Japan will beef up people-to-people exchanges with the United States this year by dispatching young teachers of the Japanese language and English to the country, government officials said Friday.
Tokyo will launch new programs to send those teachers in the fiscal year starting in April amid concerns that bilateral ties could weaken with declines in the number of Japanese students enrolled at U.S. universities and cuts in the Japanese budget for a project to invite American and other foreign university graduates to teach English at Japanese schools.
The government has earmarked ¥500 million in the fiscal 2011 budget to send 100 Japanese teachers of the English language aged 40 or younger to U.S. universities to learn English teaching methods for six months, the officials said.

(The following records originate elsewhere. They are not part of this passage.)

Calculated properties

| Compound | Space group | Case | Theory | Remark | Result |
|---|---|---|---|---|---|
| β-Si3N4(0001) with 6.0 NH2 and 6.0 NH per nm² | - | Cl atom (in ClH3NSi; bonded to Si) of the adsorbed product of the step N-SiHCl2* + NH3 → N-SiHCl(NH2)* + HCl (earlier: SiHCl3 binds at N-H and loses Cl as HCl), coverage 0.67 per nm² | PBEsol ΔSCF on r2SCAN+rVV10 geometries | its lab check passed, but had no case like this; the product may have lower forms | binding energy E_b of the chlorine 2p3/2 level with respect to the vacuum level of the surface without adsorbates (calibrated to one measured line) 203.99 eV |
| aqueous conversion of [Hf(C2H4NO2)(OH)5]²⁻ (pentagonal bipyramidal, singlet, ligand bound by 1 amine N and 1 carboxyl O) to [Hf(C2H4NO2)(OH)5]²⁻ (octahedral, singlet, ligand bound by 1 amine N) | - | ligand, in any protonation state: glycinate | LC-ωPBE-D3(BJ)/SMD//B3LYP-D4 with no outer waters | not checked against measurements | ΔG⦵ at 25 °C 5.6 kJ/mol |
| monoclinic hafnium oxide | - | hafnium-site silicon (Si_Hf), net charge 0 e | r2SCAN | such values missed their lab check, which had only other elements | initial-state Hf 4f BE shift vs. pristine bulk (one atom, 3.0 Å from defect center) 0.30 eV; initial-state Hf 4f BE shift vs. pristine bulk (one atom, 3.4 Å from defect center) -0.12 eV; initial-state Hf 4f BE shift vs. pristine bulk (one atom, 3.5 Å from defect center) 0.16 eV; initial-state Hf 4f BE shift vs. pristine bulk (one atom at 3.6 Å from the defect center, lower-valued of 2 distinct environments there) 0.10 eV; Hf 4f BE(defective) − BE(pristine), initial state only, single atom, higher-valued of 2 kinds of site at 3.6 Å from the defect centre 0.30 eV; initial-state Hf 4f BE shift vs. pristine bulk (one atom, 3.8 Å from defect center) -0.36 eV |
| clean Ru(0001) | - | C atom (in C13H17HfO; bonded to 3 C and Hf; one of 2 alike) of reacted Hf(MeCp)2Me(OMe) (split into C13H17HfO (on Ru) and CH3 (on Ru)), surface coverage 0.63 nm⁻² | RPBE ΔSCF on r2SCAN+rVV10 geometries | its lab check passed, but had no case like this; other products may be lower | C 1s core-level binding energy (CLBE, Fermi-level reference, aligned to one measured peak) 284.68 eV |
| IGZO | P2/m | gallium–oxygen divacancy (V_Ga–V_O), Ga and Zn ordered in rows, charge 0, spin 1/2, on the O site with 2 Ga and 2 Zn at a mean 1.99 Å, about C1 symmetry, nucleus: In with 6 O at 2.10 to 2.26 Å, 4.75 Å from the atom with the most spin | PBEsol on HSE06 geometries | the isotropic part lacks core polarization | A_iso(¹¹⁵In) -24.1 MHz; anisotropic ¹¹⁵In hyperfine interaction constant b (A∥ = a + 2b) 0.75 MHz |
| conversion of Al(CH3)* + H* to Al* + CH4* over the rhodium (211) surface | - | - | r2SCAN+rVV10//rev-vdW-DF2 | this method puts whole depositions too far uphill; the slab's lower magnetic state isn't used | reaction energy with each species adsorbed separately 0.24 eV |
| amorphous indium gallium zinc oxide with an atomic ratio of In:Ga:Zn = 4:2:3 | - | In atom (bonded to 5 O at 1.99 to 2.31 Å), non-defective cell, melt-quench realization 5 | r2SCAN with semicore states | such values missed their lab check, which had only other elements; a learned potential made the glass | QCC C_Q for In-115 -234 MHz |
| zinc selenide | F-43m | (111) intrinsic stacking fault | HSE06 on r2SCAN geometries | the same calculation in r2SCAN missed its lab check | planar fault energy 13.2 mJ/m² |
| interstitial C at the (112)[1-10] symmetric tilt grain boundary in θ-CuAl2 | - | one solute atom per 0.83 nm² | RPBE | not checked against measurements | segregation energy of the most favorable segregation site, with respect to an interstitial site in bulk CuAl2 (negative for binding) -0.28 eV |
| Al-terminated Os2Al3-type Ru2Al3(101) with a flat, clean surface | - | cut with its top layer 0.60 Å above the next (Ru) layer, primitive surface cell | r2SCAN + Boltzmann transport | this method missed its lab check on pure metals | 1 − p, with p the Fuchs specularity parameter (0 for specular reflection) 0.902; ⟨Δρ·d⟩ per surface, average over current directions, thick film 40.46 μΩ cm nm; surface-scattering contribution to the resistivity–thickness product per surface, thick-film limit, current along [010] 5.02 μΩ cm nm; surface-scattering contribution to the resistivity–thickness product per surface, thick-film limit, current along [10-1] 75.85 μΩ cm nm; 1 - p, unrelaxed (0 for a specular surface) 0.872; Δρ·d per surface, thick-film limit, p = 0 44.86 μΩ cm nm |
| CoCp(CO)2 adsorbed on Si(100)-(2×1), with one H on each dimer atom | - | adsorbed as the whole molecule, 0.85 per square nanometre | ωB97M-V//r2SCAN+rVV10 | not checked against measurements | adsorption energy, negative when adsorption is favourable -0.50 eV |
| Br in place of one Co atom 3.8 Å below the Si-terminated CoSi2(111) surface | - | - | rev-vdW-DF2 | this method missed its lab check on pure metals; the thin clean slab is slightly more stable with its upper planes slid | substitution energy with Br referenced to HBr(g) − ½ H2(g) and Co to ferromagnetic bulk Co 3.91 eV |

The government-linked Japan Foundation, which offers training programs for Japanese language teachers abroad, will newly start Japanese language courses for the general public in Los Angeles and New York. Young Japanese teachers will be sent to those cities to teach a few thousand students annually.
The teacher dispatch program is in line with Prime Minister Naoto Kan’s pledge last November in his meeting with U.S. President Barack Obama to effect bilateral exchanges of several thousand people over five years.
Kan’s initiative also includes sending young Japanese researchers to the United States, inviting U.S. Asian study experts to Japan and promoting short visits to Japan by American students.